Text shown –
=-=-=-=-=

3

I'm relatively new to regex, so bear with me if the question is trivial. I'd like to place a comma between every letter of a string using regex, e.g.:

x <- "ABCD"

I want to get

"A,B,C,D"

It would be nice if I could do that using gsub, sub or related on a vector of strings of arbitrary number of characters.

I tried

> sub("(\\w)", "\\1,", x)
[1] "A,BCD"
> gsub("(\\w)", "\\1,", x)
[1] "A,B,C,D,"
> gsub("(\\w)(\\w{1})$", "\\1,\\2", x)
[1] "ABC,D"
Wiktor Stribiżew
  • 607,720
  • 39
  • 448
  • 563
Tom
  • 934
  • 12
  • 20

4 Answers4

6

Try:

x <- 'ABCD'
gsub('\\B', ',', x, perl = T)

Prints:

[1] "A,B,C,D"

Might have misread the query; OP is looking to add comma's between letters only. Therefor try:

gsub('(\\p{L})(?=\\p{L})', '\\1,', x, perl = T)
  • (\p{L}) - Match any kind of letter from any language in a 1st group;
  • (?=\p{L}) - Positive lookahead to match as per above.

We can use the backreference to this capture group in the replacement.

JvdV
  • 70,606
  • 8
  • 39
  • 70
  • 1
    ah, right: *‘⁠\B⁠’ matches the empty string provided it is not at an edge of a word*; another helpful symbol. – Tom Oct 31 '22 at 09:15
  • @Tom, I do have a followup question though. Do you wish to add a comma between **all** characters? Including comma's itself? For example, what is your desired output for say `Hello,12&4`. Though `\B` works for the current sample data it may cause unexpected results. – JvdV Oct 31 '22 at 09:16
  • hehe, nice. But no, not in this instance – Tom Oct 31 '22 at 09:17
  • @Tom so `\B` might not be what you are looking for as it would also match positions that are not exclusively between letters. I interpreted your question wrong at first but edited my answer to include a way to match the position between letters only. – JvdV Oct 31 '22 at 09:22
  • ok *⁠\p{xx}⁠’ and ‘⁠\P{xx}⁠’ which match characters with and without property ‘⁠xx⁠’ respectively* whereas `L` stands for "letter"?! – Tom Oct 31 '22 at 09:25
  • 1
    @Tom, yes. See [this](https://www.regular-expressions.info/unicode.html) list for referencing. – JvdV Oct 31 '22 at 09:26
  • 1
    Nice one and imho best fitting answer yet, especially the second part. – bobble bubble Oct 31 '22 at 10:24
3

You can use

> gsub("(.)(?=.)", "\\1,", x, perl=TRUE)

=-=-=-=-=

According to the thread above on placing commas between letters, why might `\B` not be the right pattern even though it works on "ABCD"? Explain in one or two sentences.

Provided material –
=-=-=-=-=

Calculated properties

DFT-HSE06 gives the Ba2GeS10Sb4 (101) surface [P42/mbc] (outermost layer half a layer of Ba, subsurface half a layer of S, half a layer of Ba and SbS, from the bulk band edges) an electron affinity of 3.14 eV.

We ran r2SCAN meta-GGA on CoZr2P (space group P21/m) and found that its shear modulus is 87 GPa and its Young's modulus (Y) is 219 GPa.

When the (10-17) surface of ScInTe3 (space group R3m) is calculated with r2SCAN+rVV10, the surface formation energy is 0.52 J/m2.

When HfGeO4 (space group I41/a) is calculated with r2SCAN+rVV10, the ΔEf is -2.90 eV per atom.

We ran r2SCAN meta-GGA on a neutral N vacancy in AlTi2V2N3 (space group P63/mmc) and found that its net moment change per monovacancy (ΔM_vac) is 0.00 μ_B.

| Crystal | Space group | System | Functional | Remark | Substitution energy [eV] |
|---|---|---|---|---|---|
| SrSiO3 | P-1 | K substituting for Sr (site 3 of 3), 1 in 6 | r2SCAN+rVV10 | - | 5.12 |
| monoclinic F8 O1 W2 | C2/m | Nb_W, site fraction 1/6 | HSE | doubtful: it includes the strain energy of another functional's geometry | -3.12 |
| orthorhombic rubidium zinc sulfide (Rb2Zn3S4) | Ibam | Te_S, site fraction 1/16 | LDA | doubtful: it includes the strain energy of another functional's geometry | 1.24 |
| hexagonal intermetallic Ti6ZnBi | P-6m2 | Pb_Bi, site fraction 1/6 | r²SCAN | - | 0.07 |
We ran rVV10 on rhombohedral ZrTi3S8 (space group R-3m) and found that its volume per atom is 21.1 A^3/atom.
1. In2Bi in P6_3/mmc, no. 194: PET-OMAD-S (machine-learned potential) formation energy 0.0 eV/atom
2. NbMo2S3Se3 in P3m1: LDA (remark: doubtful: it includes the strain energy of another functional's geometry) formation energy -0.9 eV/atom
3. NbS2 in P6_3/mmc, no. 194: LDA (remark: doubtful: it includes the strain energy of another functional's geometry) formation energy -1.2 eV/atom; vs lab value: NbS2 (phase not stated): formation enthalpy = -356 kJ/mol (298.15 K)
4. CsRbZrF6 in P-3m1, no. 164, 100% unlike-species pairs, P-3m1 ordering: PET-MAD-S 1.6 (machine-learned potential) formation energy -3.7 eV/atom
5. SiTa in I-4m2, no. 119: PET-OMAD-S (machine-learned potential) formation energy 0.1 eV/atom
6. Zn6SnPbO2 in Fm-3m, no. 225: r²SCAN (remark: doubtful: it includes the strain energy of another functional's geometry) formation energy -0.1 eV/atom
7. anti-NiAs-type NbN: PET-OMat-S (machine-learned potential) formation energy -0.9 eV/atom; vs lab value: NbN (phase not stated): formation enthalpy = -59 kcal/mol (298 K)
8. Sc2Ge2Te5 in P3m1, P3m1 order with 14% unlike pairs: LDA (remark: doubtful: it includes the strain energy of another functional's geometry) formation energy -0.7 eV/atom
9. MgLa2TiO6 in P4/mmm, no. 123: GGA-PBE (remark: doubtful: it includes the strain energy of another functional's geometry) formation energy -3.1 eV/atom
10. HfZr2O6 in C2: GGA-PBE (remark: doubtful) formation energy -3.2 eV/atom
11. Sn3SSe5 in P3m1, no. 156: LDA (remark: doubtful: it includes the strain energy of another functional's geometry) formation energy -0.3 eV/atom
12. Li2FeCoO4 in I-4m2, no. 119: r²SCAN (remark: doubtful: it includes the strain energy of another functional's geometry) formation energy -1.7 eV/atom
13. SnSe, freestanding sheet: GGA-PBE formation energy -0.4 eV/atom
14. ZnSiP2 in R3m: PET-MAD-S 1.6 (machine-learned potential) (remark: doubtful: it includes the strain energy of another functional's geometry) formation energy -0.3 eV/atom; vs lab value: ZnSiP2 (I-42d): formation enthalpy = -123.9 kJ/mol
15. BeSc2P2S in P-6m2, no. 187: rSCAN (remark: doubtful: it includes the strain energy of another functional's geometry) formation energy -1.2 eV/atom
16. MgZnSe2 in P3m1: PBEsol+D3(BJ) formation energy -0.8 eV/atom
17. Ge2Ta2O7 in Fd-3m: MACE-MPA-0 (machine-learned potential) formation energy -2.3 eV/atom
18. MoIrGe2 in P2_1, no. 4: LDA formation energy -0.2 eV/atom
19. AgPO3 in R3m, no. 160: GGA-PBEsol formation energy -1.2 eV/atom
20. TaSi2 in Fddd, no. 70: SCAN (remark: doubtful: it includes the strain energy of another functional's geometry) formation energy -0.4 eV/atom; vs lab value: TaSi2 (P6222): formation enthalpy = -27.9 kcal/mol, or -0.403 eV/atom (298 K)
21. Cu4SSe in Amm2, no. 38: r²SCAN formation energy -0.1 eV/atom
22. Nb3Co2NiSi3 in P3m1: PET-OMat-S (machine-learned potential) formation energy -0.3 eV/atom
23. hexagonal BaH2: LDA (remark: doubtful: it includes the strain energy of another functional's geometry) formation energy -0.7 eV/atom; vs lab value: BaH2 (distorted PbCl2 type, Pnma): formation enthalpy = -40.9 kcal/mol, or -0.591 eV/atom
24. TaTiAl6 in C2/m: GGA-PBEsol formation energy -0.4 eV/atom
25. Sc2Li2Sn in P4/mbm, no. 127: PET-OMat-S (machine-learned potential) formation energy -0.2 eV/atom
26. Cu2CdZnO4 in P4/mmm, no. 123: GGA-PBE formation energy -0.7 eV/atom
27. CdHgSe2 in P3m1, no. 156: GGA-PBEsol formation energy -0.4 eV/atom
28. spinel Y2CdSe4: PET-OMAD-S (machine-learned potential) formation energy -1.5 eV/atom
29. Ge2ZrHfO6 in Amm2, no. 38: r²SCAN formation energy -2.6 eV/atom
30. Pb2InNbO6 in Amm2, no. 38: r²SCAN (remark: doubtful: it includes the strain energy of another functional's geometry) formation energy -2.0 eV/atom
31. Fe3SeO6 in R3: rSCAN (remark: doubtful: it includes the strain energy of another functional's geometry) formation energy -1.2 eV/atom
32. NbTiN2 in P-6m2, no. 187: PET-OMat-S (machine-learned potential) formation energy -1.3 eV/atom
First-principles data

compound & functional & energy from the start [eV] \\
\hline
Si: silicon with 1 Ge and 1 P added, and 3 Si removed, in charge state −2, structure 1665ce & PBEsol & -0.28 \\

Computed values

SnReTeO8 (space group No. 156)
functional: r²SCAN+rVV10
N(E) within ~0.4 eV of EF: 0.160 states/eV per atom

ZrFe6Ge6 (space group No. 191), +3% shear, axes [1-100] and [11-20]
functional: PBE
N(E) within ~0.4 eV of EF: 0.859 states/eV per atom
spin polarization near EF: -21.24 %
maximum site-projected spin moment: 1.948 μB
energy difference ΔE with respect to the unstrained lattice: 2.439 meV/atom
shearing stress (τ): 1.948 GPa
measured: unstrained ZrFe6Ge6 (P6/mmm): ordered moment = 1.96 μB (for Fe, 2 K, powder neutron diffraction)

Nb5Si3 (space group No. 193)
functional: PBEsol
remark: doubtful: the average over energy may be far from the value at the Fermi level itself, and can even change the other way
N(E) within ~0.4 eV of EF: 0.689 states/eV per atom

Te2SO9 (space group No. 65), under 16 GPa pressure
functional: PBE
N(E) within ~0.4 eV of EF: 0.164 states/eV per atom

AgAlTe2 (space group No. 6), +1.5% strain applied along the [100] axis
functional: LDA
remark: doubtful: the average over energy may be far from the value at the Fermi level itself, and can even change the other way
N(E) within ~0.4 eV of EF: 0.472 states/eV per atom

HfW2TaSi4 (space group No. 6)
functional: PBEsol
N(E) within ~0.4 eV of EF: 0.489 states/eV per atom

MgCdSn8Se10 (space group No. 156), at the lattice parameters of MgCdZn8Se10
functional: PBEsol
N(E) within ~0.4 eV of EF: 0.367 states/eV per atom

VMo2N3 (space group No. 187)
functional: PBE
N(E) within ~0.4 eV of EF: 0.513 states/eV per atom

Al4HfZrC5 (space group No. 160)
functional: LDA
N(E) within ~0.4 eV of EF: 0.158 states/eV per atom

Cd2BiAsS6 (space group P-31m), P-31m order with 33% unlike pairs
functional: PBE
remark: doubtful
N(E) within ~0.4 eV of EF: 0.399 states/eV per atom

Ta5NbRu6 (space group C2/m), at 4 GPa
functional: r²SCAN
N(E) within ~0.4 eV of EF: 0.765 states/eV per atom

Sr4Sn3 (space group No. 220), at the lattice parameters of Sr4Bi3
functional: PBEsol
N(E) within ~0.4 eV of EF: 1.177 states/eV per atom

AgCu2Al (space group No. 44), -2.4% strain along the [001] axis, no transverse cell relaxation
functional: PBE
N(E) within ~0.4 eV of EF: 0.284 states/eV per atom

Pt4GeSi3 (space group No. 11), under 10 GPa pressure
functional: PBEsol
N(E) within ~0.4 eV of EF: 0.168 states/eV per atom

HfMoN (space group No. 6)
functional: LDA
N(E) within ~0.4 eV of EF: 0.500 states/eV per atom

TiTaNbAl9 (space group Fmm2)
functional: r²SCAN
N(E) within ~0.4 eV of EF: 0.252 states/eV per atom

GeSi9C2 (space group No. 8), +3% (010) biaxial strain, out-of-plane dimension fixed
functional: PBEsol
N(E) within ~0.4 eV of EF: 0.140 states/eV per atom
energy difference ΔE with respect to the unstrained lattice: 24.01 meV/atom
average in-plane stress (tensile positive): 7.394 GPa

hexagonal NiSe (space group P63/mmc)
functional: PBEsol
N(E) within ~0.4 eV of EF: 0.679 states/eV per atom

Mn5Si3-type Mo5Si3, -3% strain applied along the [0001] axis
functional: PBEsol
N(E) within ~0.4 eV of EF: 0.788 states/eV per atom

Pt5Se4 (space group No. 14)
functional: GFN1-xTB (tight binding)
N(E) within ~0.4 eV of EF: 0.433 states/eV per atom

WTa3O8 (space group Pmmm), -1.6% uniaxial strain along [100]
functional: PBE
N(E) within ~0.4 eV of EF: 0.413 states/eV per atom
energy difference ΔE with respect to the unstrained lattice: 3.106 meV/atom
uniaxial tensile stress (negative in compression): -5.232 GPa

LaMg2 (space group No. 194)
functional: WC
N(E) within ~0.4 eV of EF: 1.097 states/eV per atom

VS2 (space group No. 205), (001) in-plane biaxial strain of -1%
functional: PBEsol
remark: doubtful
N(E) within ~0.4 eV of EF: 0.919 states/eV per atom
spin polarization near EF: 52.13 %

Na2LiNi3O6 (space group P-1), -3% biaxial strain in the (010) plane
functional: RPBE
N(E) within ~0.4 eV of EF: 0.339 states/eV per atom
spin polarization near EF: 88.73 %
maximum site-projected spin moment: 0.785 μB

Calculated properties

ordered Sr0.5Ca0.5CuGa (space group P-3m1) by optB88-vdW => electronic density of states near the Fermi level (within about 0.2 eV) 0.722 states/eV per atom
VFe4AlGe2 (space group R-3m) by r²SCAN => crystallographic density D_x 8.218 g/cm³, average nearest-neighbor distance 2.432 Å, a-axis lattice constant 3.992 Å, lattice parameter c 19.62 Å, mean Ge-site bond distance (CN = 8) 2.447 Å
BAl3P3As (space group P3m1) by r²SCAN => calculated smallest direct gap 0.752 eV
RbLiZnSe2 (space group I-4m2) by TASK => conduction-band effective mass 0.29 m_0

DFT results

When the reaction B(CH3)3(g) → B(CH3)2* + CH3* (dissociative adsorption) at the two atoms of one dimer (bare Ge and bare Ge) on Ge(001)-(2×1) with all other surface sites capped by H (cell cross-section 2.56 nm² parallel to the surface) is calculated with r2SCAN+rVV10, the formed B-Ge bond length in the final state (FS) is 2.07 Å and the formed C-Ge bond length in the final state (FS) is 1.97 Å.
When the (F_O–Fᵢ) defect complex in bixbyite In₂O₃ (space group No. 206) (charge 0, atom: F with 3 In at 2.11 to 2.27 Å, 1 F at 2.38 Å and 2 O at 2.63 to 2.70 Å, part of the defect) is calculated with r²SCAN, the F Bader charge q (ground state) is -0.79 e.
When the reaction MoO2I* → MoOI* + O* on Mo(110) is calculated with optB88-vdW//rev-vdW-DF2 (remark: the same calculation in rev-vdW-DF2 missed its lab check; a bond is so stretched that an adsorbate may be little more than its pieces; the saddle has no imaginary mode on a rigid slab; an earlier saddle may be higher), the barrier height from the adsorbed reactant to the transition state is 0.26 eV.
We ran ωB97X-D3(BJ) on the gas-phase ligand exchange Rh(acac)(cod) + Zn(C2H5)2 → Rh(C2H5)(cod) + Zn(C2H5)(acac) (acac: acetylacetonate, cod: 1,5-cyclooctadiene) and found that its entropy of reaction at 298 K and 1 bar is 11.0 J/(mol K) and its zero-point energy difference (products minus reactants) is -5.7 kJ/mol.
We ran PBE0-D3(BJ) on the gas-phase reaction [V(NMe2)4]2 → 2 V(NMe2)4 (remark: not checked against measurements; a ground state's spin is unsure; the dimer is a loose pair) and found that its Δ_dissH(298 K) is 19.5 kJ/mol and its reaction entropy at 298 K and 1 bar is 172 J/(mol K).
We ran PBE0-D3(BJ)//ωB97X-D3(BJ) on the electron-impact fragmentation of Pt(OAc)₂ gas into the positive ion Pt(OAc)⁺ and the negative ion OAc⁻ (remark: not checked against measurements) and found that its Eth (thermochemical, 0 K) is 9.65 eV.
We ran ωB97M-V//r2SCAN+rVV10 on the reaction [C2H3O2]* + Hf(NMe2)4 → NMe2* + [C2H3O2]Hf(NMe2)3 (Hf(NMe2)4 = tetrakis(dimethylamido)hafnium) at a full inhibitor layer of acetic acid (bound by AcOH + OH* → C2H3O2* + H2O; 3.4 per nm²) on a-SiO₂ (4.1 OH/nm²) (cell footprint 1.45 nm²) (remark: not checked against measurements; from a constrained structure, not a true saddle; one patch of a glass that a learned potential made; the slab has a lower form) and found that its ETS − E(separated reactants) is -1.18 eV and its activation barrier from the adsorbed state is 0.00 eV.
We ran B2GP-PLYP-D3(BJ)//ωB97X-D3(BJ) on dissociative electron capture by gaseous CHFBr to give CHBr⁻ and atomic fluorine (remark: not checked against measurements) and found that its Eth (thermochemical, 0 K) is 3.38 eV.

=-=-=-=-=

Solution – `\B` also matches positions that are not exclusively between letters, while the goal is to add commas between letters only. It works for "ABCD" but may cause unexpected results with a string such as `Hello,12&4`.